Friday, February 22, 2019

Bruce Lee

As mentioned earlier, some time ago I took aikido classes at a school in Burke, up until fall of 1999.  To my knowledge the school has now closed.  I took the classes for several years and worked my way up to first degree black belt.  The tests involved fending off attacks from opponents.   We cross-trained in tae kwon do, but did not have to do all the forms which TKD students are required to do.  I learned punches and a variety of kicks.  Aikido is mainly defensive, turning an opponent’s attack against himself by redirecting the momentum or twisting arms or legs in the wrong direction. 

The most famous martial artist associated with aikido is Steven Seagal, and while watching his films I recognized the various moves we did in class.  By now I’ve seen most of his earlier movies, but I zoned out when he drifted into a personality who was overly mystical and friendly with Putin.  From 1988 (Above the Law) until now (Attrition) he has done 53 movies, with “Above the Law 2” and “Under Siege 3” in development. 

Before Steven Seagal, there was – BRUCE LEE.

I’d seen “Enter the Dragon” a few times before and even had it on DVD.  But up until now I hadn’t bothered to watch his other films.   Cue Robin Leach: “I don’t know WHY.”  Anyhow, after watching “The Last Dragon”, I decided to rectify that oversight and watched these films.

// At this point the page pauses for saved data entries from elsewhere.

Computed values

At the HSE06 hybrid DFT level, Mo_Si (site 1 of 3) in 6H-SiC (P63mc) (4.17% Mo doping) (remark: doubtful) shows a theoretical largest gap near E_F of 0.931 eV. In experiments on undoped SiC (6H, P63mc), the band gap is 3.02 eV (298 K).
At the r2SCAN meta-GGA level, O_i^× in Ta10Ga6C (P-31m) (34 atoms per supercell, pure elements as reference) shows an E_form of -3.2 eV.
At the r2SCAN meta-GGA level, Cu5Al4(110) (I4/mmm) (22.2 Å thin film) shows an average nearest-neighbor distance of 2.534 Å, a vertical distance between the film's topmost and bottommost nuclei of 20.32 Å and a shortest interatomic distance of 2.502 Å.
At the r2SCAN meta-GGA level, Ba2PtInO6 (Fm-3m) shows a density of states N(E) averaged over approximately E_F ± 0.4 eV of 0.574 states/eV per atom.
According to DFT (PBEsol), the (10-10) surface of Hf2GaN (P63/mmc) (13.8 Å film) has a surface energy of 2.6 J/m2.
At the HSE06 hybrid DFT level, Sb_Mg in MgAl2O4 (Cmcm) (1/10 substitution) shows a cell parameter a of 2.800 Å, a lattice constant b of 9.233 Å, a unit-cell parameter c of 9.449 Å, an average distance from the impurity site to the 6 nearest atoms of 2.340 Å and a relative variation of the volume per atom of 2.811 %.
At the N12 level, Ta2VSi2(100) (P4/mbm) (6.4 Å thin film) shows a density of states N(E) averaged over approximately E_F ± 0.2 eV of 0.994 states/eV per atom.
At the DFT (PBEsol) level, Rh4Co(11-20) (R-3m) (4.0 Å thin film) shows a density of states N(E) averaged over approximately E_F ± 0.2 eV of 1.761 states/eV per atom, a spin polarization P close to the Fermi level of 2.22 % and a largest atomic spin magnetic moment of 1.951 μB.
At the r2SCAN meta-GGA level, FeSi-type PdAl(110) (6.9 Å thin film) shows a workfunction of 4.6 eV.
According to r2SCAN+SOC, ordered Hf0.2Zr0.8C(110) (I4/mmm) (4.7 Å thin film) has a density of states N(E) averaged over approximately E_F ± 0.2 eV of 0.082 states/eV per atom.
At the DFT (PBEsol) level, CaSnTeO6(11-20) (P312) (5.3 Å thin film) shows an E_vac − E_CBM of 5.5 eV.
According to HSE06 hybrid DFT, ZrGe (Pnma) (remark: doubtful: it includes the strain energy of another functional's geometry) has a formation energy per atom of -0.9 eV atom⁻¹.
According to r2SCAN meta-GGA, Sb_Pb in Pb2Ti3O8 (P-1) (1/4 substitution) has a cell spin magnetic moment of 1 μB and a largest atomic spin magnetic moment of 0.317 μB.
At the MS-PBEl level, La5Ir2Zn5(100) (C2/m) (5.7 Å thin film) (remark: doubtful: it includes the strain energy of another functional's geometry) shows a surface energy of 0.9 J/m2.
According to HSE06 hybrid DFT, O_i^× in AlSeO4F (P-1) (simulation box of 28 atoms) has a largest atomic shift in the host crystal of 0.936 Å.
According to DFT (PBEsol), ordered Zr0.75Ti0.25N (I4/mmm) has a density of states N(E) averaged over approximately E_F ± 0.4 eV of 0.391 states/eV per atom.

Born November 27, 1940 in San Francisco, but grew up in Hong Kong.  His family brought him back to the US to avoid problems and he went to college in Seattle.  He spoke fluent English and seemed to understand both Chinese culture back in Hong Kong as well as US culture, at least on the West Coast.  He died of a stroke complicated by negative interactions with a drug given to him to cure the condition – neither misadventure nor negligence on his part, nor anything like his son Brandon’s death in the process of making the movie he was working on at the time. 

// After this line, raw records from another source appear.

DFT results

spinel Ga₂MgO₄ was studied in DFT-r2SCAN, where its average Bader volume of Mg equals 5.2 Å3, its average Bader volume of Ga equals 6.9 Å3 and its average Bader volume of O equals 13.3 Å3.

Co₂ZrSiB [I4mm] was studied in DFT-r2SCAN, where its average Bader volume of Zr equals 12.5 Å3, its average Bader volume of Co equals 11.7 Å3, its average Bader volume of Si equals 12.7 Å3 and its average Bader volume of B equals 9.8 Å3.

Within r²SCAN+rVV10, C₁₁H₁₉NO₈ [P2₁] is found to have an average Bader volume of C of 7.3 Å3, an average Bader volume of H of 5.0 Å3, an average Bader volume of O of 15.9 Å3 and an average Bader volume of N of 7.3 Å3.

MoMgF₅ [P2₁/c] was studied in r²SCAN+U, where its average Bader volume of Mg equals 4.8 Å3, its average Bader volume of Mo equals 13.1 Å3 and its average Bader volume of F equals 15.0 Å3.

Ga₃Cu₂Mg₂ [C2/m] was studied in DFT-r2SCAN, where its average Bader volume of Mg equals 6.7 Å3, its average Bader volume of Cu equals 19.3 Å3 and its average Bader volume of Ga equals 20.1 Å3.

Within DFT-r2SCAN, ScTbGe [I4/mmm] is found to have an average Bader volume of Tb of 20.4 Å3, an average Bader volume of Sc of 14.6 Å3 and an average Bader volume of Ge of 33.9 Å3.

Pd₁₂BaSi₆ [R-3m] was studied in DFT-r2SCAN, where its average Bader volume of Ba equals 26.4 Å3, its average Bader volume of Pd equals 18.0 Å3 and its average Bader volume of Si equals 11.6 Å3.

SrBiCuOSe2 [P21/m] was studied in DFT-r2SCAN, where its average Bader volume of Sr equals 18.2 Å3, its average Bader volume of Bi equals 23.1 Å3, its average Bader volume of Cu equals 14.3 Å3, its average Bader volume of O equals 15.5 Å3 and its average Bader volume of Se equals 30.2 Å3.

Within DFT-r2SCAN, RuGe2 [C2/m] is found to have an average Bader volume of Ru of 16.4 Å3 and an average Bader volume of Ge of 15.1 Å3.

AlB2-type TaB2 [P6/mmm] was studied in DFT-r2SCAN, where its average Bader volume of Ta equals 11.3 Å3 and its average Bader volume of B equals 8.0 Å3.

Within DFT-r2SCAN, CuYCa [I4mm] is found to have an average Bader volume of Ca of 17.8 Å3, an average Bader volume of Y of 29.4 Å3 and an average Bader volume of Cu of 33.4 Å3.

RhV₂C [R3m] was studied in DFT-r2SCAN, where its average Bader volume of V equals 8.8 Å3, its average Bader volume of Rh equals 17.8 Å3 and its average Bader volume of C equals 10.0 Å3.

Jeet Kune Do.  His martial arts style of “no style”.   I’ve never been to a JKD school nor do I know anyone else who has.  I can’t claim enough familiarity with the various styles to offer any coherent analysis of this, so I’ll leave it at that. 

The Green Hornet.   He played the title character’s sidekick, Kato, for one season.   No US studio, either for TV or movie, would give Lee a starring role as the main character. 

The Big Boss.  His first movie, a wholly Chinese (Hong Kong) affair.  The bad guys are Chinese gangsters using an ice factory as a front for a drug smuggling operation.   [NOTE:  some sources equate this with “Fist of Fury”.  They are two completely separate movies.]   Nora Miao, who has more substantial roles in later films, starts off here as a cute ice cream girl. 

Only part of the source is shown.